Female Foreign Terrorist Fighters: Challenges In Repatriation, Prosecution, And Rehabilitation (New York, N.Y.) – Since the 2019 fall of ISIS’s so-called “caliphate” in Iraq and Syria, many countries have been faced with the challenge of repatriating female foreign terrorist fighters (FTFs) who traveled to the region to participate in the conflict. In its new analysis report, Female Foreign Terrorist Fighters: Challenges in Repatriation, Prosecution, and Rehabilitation, the Counter Extremist Project (CEP) examines the ways in which female FTFs were radicalized; the evolving nature of their repatriation and prosecution; and the differing methods of rehabilitation and reintegration in Australia, Belgium, France, Germany, Ireland, the Netherlands, Sweden, the United Kingdom, and the United States.
Following the territorial defeat of ISIS, an estimated 1,840 to 1,912 total FTFs returned to Western Europe and another 59 returned to the United States. Thus far, approximately 209 female FTFs have returned to the above listed nine countries. Originally, women who traveled to Syria were generally considered “ISIS brides” and were charged and prosecuted leniently in comparison to their male counterparts. Although evidence has suggested that criminal justice systems have steadily began to treat women as violent extremists in the full sense of the word, they have been slower to provide adequate repatriation, rehabilitation, and reintegration support for women seeking to return to their home countries. Nations across Europe as well as Australia and the United Kingdom have demonstrated increased hesitation towards actively repatriating female FTFs, despite encouragement from the United States, due to heightened concerns of recidivism and domestic security.

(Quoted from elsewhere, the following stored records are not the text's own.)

Sb(0001) on MoB(110) (α-MoB structure) | ML-r²SCAN+rVV10 (remark: this method failed a lab check) | contact angle 0 degrees
MoO<sub>2</sub>(−101) covered by Pb(111) | ML-r²SCAN+rVV10 (remark: this method failed a lab check) | contact angle 84 degrees
CuZn(110) on NbB(010) (CrB structure) | ML-r²SCAN+rVV10 (remark: this method failed a lab check) | contact angle 0 degrees
NiSi<sub>2</sub>(110) covered by Y(0001) | ML-r²SCAN+rVV10 (remark: this method failed a lab check) | contact angle 0 degrees
BaWO<sub>4</sub>(001) covered by Ni(111) | ML-r²SCAN+rVV10 (remark: this method failed a lab check) | contact angle 133 degrees
Mo<sub>2</sub>C(101) covered by Cu(111) | ML-r²SCAN+rVV10 (remark: this method failed a lab check) | contact angle 39 degrees
TiO2-terminated SrTiO<sub>3</sub>(001) covered by RuAl(110) | ML-r²SCAN+rVV10 (remark: this method failed a lab check) | contact angle 113 degrees
quartz-type SiO<sub>2</sub>(0001) covered by CuAu(101) | ML-r²SCAN+rVV10 (remark: this method failed a lab check) | contact angle 139 degrees
β-gallia-type Ga<sub>2</sub>O<sub>3</sub>(100) covered by Sn(100) | ML-r²SCAN+rVV10 (remark: this method failed a lab check) | contact angle 105 degrees
MgTiO<sub>3</sub>(10−14) covered by Zn(0001) | ML-r²SCAN+rVV10 (remark: this method failed a lab check) | contact angle 93 degrees
Al-terminated Nb<sub>2</sub>AlC(0001) covered by Rh(111) | ML-r²SCAN+rVV10 (remark: this method failed a lab check) | contact angle 25 degrees
LaAlO<sub>3</sub>(10−14) covered by La(111) | ML-r²SCAN+rVV10 (remark: this method failed a lab check) | contact angle 31 degrees
ZnTiO<sub>3</sub>(0001) covered by Pb(111) | ML-r²SCAN+rVV10 (remark: this method failed a lab check) | contact angle 61 degrees
Nb<sub>2</sub>O<sub>5</sub>(100) covered by Na(110) | ML-r²SCAN+rVV10 (remark: this method failed a lab check) | contact angle 1 degrees
Sn-terminated SrSnO<sub>3</sub>(010) covered by Mo(110) | ML-r²SCAN+rVV10 (remark: this method failed a lab check) | contact angle 99 degrees
Pb(111) on PtCoO2(11−20) (delafossite structure) | ML-r²SCAN+rVV10 (remark: this method failed a lab check) | contact angle 0 degrees
Ta-terminated Ta<sub>2</sub>B(001) covered by Ni(001) | ML-r²SCAN+rVV10 (remark: this method failed a lab check) | contact angle 24 degrees
rutile-type TiO<sub>2</sub>(100) covered by Pb(111) | ML-r²SCAN+rVV10 (remark: this method failed a lab check) | contact angle 96 degrees
Pt(111) on CoSi2(111) (fluorite structure) | ML-r²SCAN+rVV10 (remark: this method failed a lab check) | contact angle 7 degrees
α-cristobalite-type SiO<sub>2</sub>(111) covered by Cu<sub>3</sub>Au(111) | ML-r²SCAN+rVV10 (remark: this method failed a lab check) | contact angle 127 degrees
IrSi(010) covered by Ga(010) | ML-r²SCAN+rVV10 (remark: this method failed a lab check) | contact angle 14 degrees
Li<sub>2</sub>O(111) covered by RuAl(110) | ML-r²SCAN+rVV10 (remark: this method failed a lab check) | contact angle 138 degrees
Cd(0001) on Ta2C(01−11) (anti-CdI2 structure) | ML-r²SCAN+rVV10 (remark: this method failed a lab check) | contact angle 0 degrees
BaWO<sub>4</sub>(101) covered by Ni(001) | ML-r²SCAN+rVV10 (remark: this method failed a lab check) | contact angle 138 degrees
quartz-type SiO<sub>2</sub>(0001) covered by Na(110) | ML-r²SCAN+rVV10 (remark: this method failed a lab check) | contact angle 112 degrees
CoSi<sub>2</sub>(111) covered by CuPd(110) | ML-r²SCAN+rVV10 (remark: this method failed a lab check) | contact angle 30 degrees
Li(110) on SiO2(101) (α-cristobalite structure) | ML-r²SCAN+rVV10 (remark: this method failed a lab check) | contact angle 93 degrees
Pb(001) on PtCoO2(01−12) (delafossite structure) | ML-r²SCAN+rVV10 (remark: this method failed a lab check) | contact angle 0 degrees
WC-terminated W<sub>2</sub>C(110) covered by Mg(0001) | ML-r²SCAN+rVV10 (remark: this method failed a lab check) | contact angle 0 degrees
corundum-type In<sub>2</sub>O<sub>3</sub>(0001) covered by Fe(110) | ML-r²SCAN+rVV10 (remark: this method failed a lab check) | contact angle 111 degrees
4H-type SiC(10−10) covered by Mo(110) | ML-r²SCAN+rVV10 (remark: this method failed a lab check) | contact angle 77 degrees
B-terminated TaB<sub>2</sub>(0001) covered by Pb(111) | ML-r²SCAN+rVV10 (remark: this method failed a lab check) | contact angle 0 degrees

As the report demonstrates, repatriation is an important aspect of breaking the cycle of extremism. It serves as a crucial way for security services to monitor and regulate individuals who they believe to pose a risk to national and global security in the long run. By delaying the repatriation of female foreign fighters, governments’ rehabilitation and reentry programs will face a greater challenge in dispelling hardened extremist beliefs. It is vital that governments not only charge and convict female FTFs as appropriate, but also provide the necessary rehabilitation support to mitigate or eradicate any potential future risk.